The project proposed to be built on the Tawang-chu river in Tawang district is located at downstream of fore bridge near Jang (2.5 km downstream of Nuranang chu power house). The dam site is located about 28 km from Tawang town and the power house site is located near Yusum village.
The Tawang-I project will be built at a cost of Rs 4824 crore and affect 1,99,505 trees. It will also impact 262.11 hectares of land, of which 12.50 hectares is for the reservoir alone. Apart from this, the underground excavation area required for the project is 14.95 hectares.
The Forest Advisory Committee (FAC) of the Ministry of Environment, Forest and Climate Change met on May 16 to discuss the state government’s proposal to divert 187.20 hectares of forest land.
The FAC cited the Bombay Natural History Society’s representation that Tawang valley “is very high in biodiversity having several critically endangered species” and that the project has “an ability to significantly alter wetland characteristics” needed for the black-necked cranes which use parts of the valley as a wintering site.
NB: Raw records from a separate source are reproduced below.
Approximate values: calculated results with some random noise added.

In the approximate HSE06 description of interstitial Na at the Si0.5Ge0.5/Si(111) interface (areal density 1.95 × 10¹⁴ cm⁻²) (remark: the alloy is an ordered stand-in), the E_seg (from bulk Si) is about -0.29 eV.
The electron barrier from Zn0.75Cd0.25S0.75Te0.25 into Hg0.5625Zn0.125Mg0.3125S0.875Se0.125 for the Zn0.75Cd0.25S0.75Te0.25/Hg0.5625Zn0.125Mg0.3125S0.875Se0.125 heterojunction on a (001) GaAs substrate, according to approximate HSE06+SOC, is about -0.96 eV.
For Ge on Ga's site next to a vacancy of Ga in beta-Ga2O3 (C2/m) (remark: v_Ga can rearrange into a lower defect), approximate HSE06 gives the pairing energy (neutral defects, > 0 is attractive) as 3.07 eV.
With exchange and correlation described by approximate r2SCAN, the formation energy of a vacancy for aluminum-vacancy-assisted migration of aluminum-site tungsten in Al (aluminum) is about 0.94 eV.
If you need the three-dimensional diffusion barrier (upper limit) for He_i diffusion in AlN (aluminum nitride) (net charge 0), approximate r2SCAN gives 2.24 eV.
In the approximate HSE06 description of a silicon-on-hafnium antisite next to titanium replacing hafnium (Si_Hf–Ti_Hf) in hafnon (hafnium silicate), the pairing energy (neutral defects, > 0 is attractive) is -0.24 eV.
According to approximate HSE06+SOC, the electron barrier from Si0.71875Ge0.28125 into Si0.96875Ge0.03125 for the Si1−xGex (x = 0.28125)/Si1−xGex (x = 0.03125) heterojunction on a (001) Si substrate equals -0.2 eV.
Turning to a largely disordered Ba3Re/a-HfO2 stack, with 7 interfacial O atoms per nm² (remark: a learned potential made the glass), the approximate r2SCAN work of separation W_sep without relaxation amounts to 2.79 J m-2.
Approximate HSE06 (VASP, unrelaxed, k points: 2, spin orbit: False) predicts the ΔSBH for electrons for Sb substituting for Si in plane 1 (site 1, 4 Si neighbors) at the a-Pt0.50Si0.50/Si interface, sample 1 to be about -0.52 eV.
Turning to Ag_i diffusion in wurtzite beryllium oxide (P6_3mc, hexagonal, singly positive) (remark: In r2SCAN a form with the displaced host atom further from the guest, or the host further rearranged, lies up to 0.2 eV below the lowest compact form), the approximate r2SCAN three-dimensional diffusion barrier (upper limit) amounts to 1.10 eV.
If you need the electron barrier from WSe2 into Mo0.75W0.25S2 for the MoxW1−xS2 (x = 0.75)/WSe2 vdW heterojunction, approximate r²SCAN+rVV10 with HSE06 band edges gives about -0.44 eV.
For S on C's site next to a vacancy of C in 4H-SiC (P63mc), the trap depth Ec − Et (2+/1+) expected from approximate HSE06 is about 1.4 eV.
This section concerns interstitial F at the Si0.5Ge0.5/Si(111) interface (areal density 1.95 × 10¹⁴ cm⁻²) (remark: the alloy is an ordered stand-in), whose dopant energy difference (Si0.5Ge0.5 interior minus Si interior) in approximate HSE06 is 0.1 eV.
Evaluating the trap level Et − Ev (0/1−) for a carbon-on-silicon antisite next to magnesium replacing silicon (C_Si–Mg_Si) in 4H-silicon carbide (P6_3mc, hexagonal) with approximate HSE06 gives about 0.51 eV.
Approximate r²SCAN+rVV10 with HSE06 band edges | the rhombohedral BiFeO3 (11-20)/cubic K2Te (110) heterojunction | hole barrier from BiFeO3 into K2Te | about -0.8 eV
Surrogate-model predictions

Ca2Si(011) [Pnma] on top of TlAgTe(100) [Pnma] | surrogate r2SCAN+rVV10 | work of separation: 1.38 J/m²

It said that the proposed area is an important bird area as identified by the Bombay Natural History Society and recommended that a study in this regard be conducted by the Wildlife Institute of India before granting forest clearance.
Local indigenous Monpa people, led mostly by Buddhist monks, have been opposing the government’s plans to build large dams in the area. There are currently 11 active memorandums to build hydropower projects of varying installed capacities, with the Tawang - I (600 MW) and Tawang – II (800 MW) being two of the biggest. Clearance for the 780-MW Nyamjangchu Project was quashed by the National Green Tribunal last year.
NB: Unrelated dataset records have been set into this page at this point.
Calculated results with some random noise added

| formula | space group | system | method | remark | result |
|---|---|---|---|---|---|
| 3C-SiC | - | boron on the silicon site next to phosphorus on the silicon site | approximate HSE06 | - | binding energy (positive if they attract) (between neutral defects) 2.52 eV |
| wurtzite GaN | P63mc | interstitial Li beside Mn substituting for Ga | approximate HSE06 | - | binding energy (positive if they attract) (Mn_Ga(-1) + Li_i(+1) → Mn_Ga–Li_i(0)) 0.45 eV |
| low quartz (SiO2) | - | complex of an Al atom occupying a Si site and a H interstitial | approximate HSE06 | Al_Si–H_i(-2) is lower with its parts further apart | binding energy (positive if they attract) (Al_Si(-1) + H_i(-1) → Al_Si–H_i(-2)) -1.08 eV |
| wurtzite AlN | P63mc | nearest-neighbour configuration of Y occupying one Al site and Ti occupying one Al site | approximate HSE06 | - | association energy for Ti_Al(+1) + Y_Al(0) → Ti_Al–Y_Al(+1) 0.15 eV |
| silicon | - | C atom occupying a Si site next to Zn substituting for Si | approximate HSE06 | - | position of the -1/-2 level above the VBM 0.67 eV |
| HfO2 | Pca21 | Si atom occupying a Hf site beside La replacing a Hf atom | approximate HSE06 | - | neutral binding energy 1.56 eV |
| β-Ga2O3 | C2/m | Ti on the Ga sublattice next to interstitial H | approximate HSE06 | - | pair binding energy (Ti_Ga(0) + H_i(+1) → Ti_Ga–H_i(+1)) 0.13 eV |
| HfZrO4 | Pc | complex of a Ta atom occupying a Hf site and Y at a Hf site, an ordered alloy | approximate HSE06 | - | defect-pair binding energy for Ta_Hf(+1) + Y_Hf(-1) → Ta_Hf–Y_Hf(0) 0.3 eV |
| alpha-Al2O3 | R-3c | first-neighbour pair formed by substitutional Mg on the Al site and a single Hf atom replacing Al | approximate HSE06 | - | ε(0/-1) − E_V 7 eV |
| h-BN | P63/mmc | Mg at a site normally held by B adjacent to the Si-on-B substitution | approximate HSE06 | - | binding energy (positive if they attract) (between neutral defects) 3.28 eV |
| fluorite CaF2 | - | 0 state of Si(i) | approximate r2SCAN | - | migration enthalpy (in all three dimensions) 0.51 eV |
| HfSiO4 | I41/amd | complex of Ti occupying one Hf site and substitutional Al on the Si site at nearest-neighbour separation | approximate HSE06 | - | ε(-1/-2) referenced to the valence band edge 4.44 eV |
| LaAlO3 | R-3c | interstitial Ag atom with charge +1, rhombohedral | approximate r2SCAN | - | long-range migration barrier (in all three dimensions) 1.28 eV |
| cuprite Cu2O | - | complex of Mg replacing a Cu atom and an O vacancy | approximate HSE06 | the host may rearrange around Mg_Cu(-1) | binding energy for Mg_Cu(-1) + v_O(0) → Mg_Cu–v_O(-1) 0.62 eV |
| La2O3 | P-3m1 | N interstitial with charge -3, hexagonal | approximate r2SCAN | - | long-range migration barrier (within the (0 0 1) plane) 1.07 eV |
| monoclinic ZrO2 | - | single F atom replacing O next to substitutional N on the O site | approximate HSE06 | F_O–N_O(+5) may not be converged | transition level for +5/+3 relative to the VBM 1.7 eV |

Protests by local residents and monks in May last year had escalated after Lobsang Gyatso, a monk and vocal opponent of the government’s plans to build big dams in the area, was arrested for allegedly defaming another high monk. A violent scuffle that broke out on May 2 last year left two men dead and several others injured from the ensuing firing by security personnel outside the police station in Tawang.
The monks say that they are not opposed to some of the smaller projects that have been planned but that the Tawang I and II must not be built. This past February at a meeting of monks, panchayat leaders and government officials, including Tawang MLA Tsering Tashi and Lumla MLA Jambey Tashi, people present made clear their opposition to the two projects.
While those opposed to the projects counted the public rejection as a major victory, officials from NHPC, the public sector unit tasked with the job of executing the projects, maintain that plans remain unaffected as long as the memorandum of agreements it signed with the state government are not cancelled.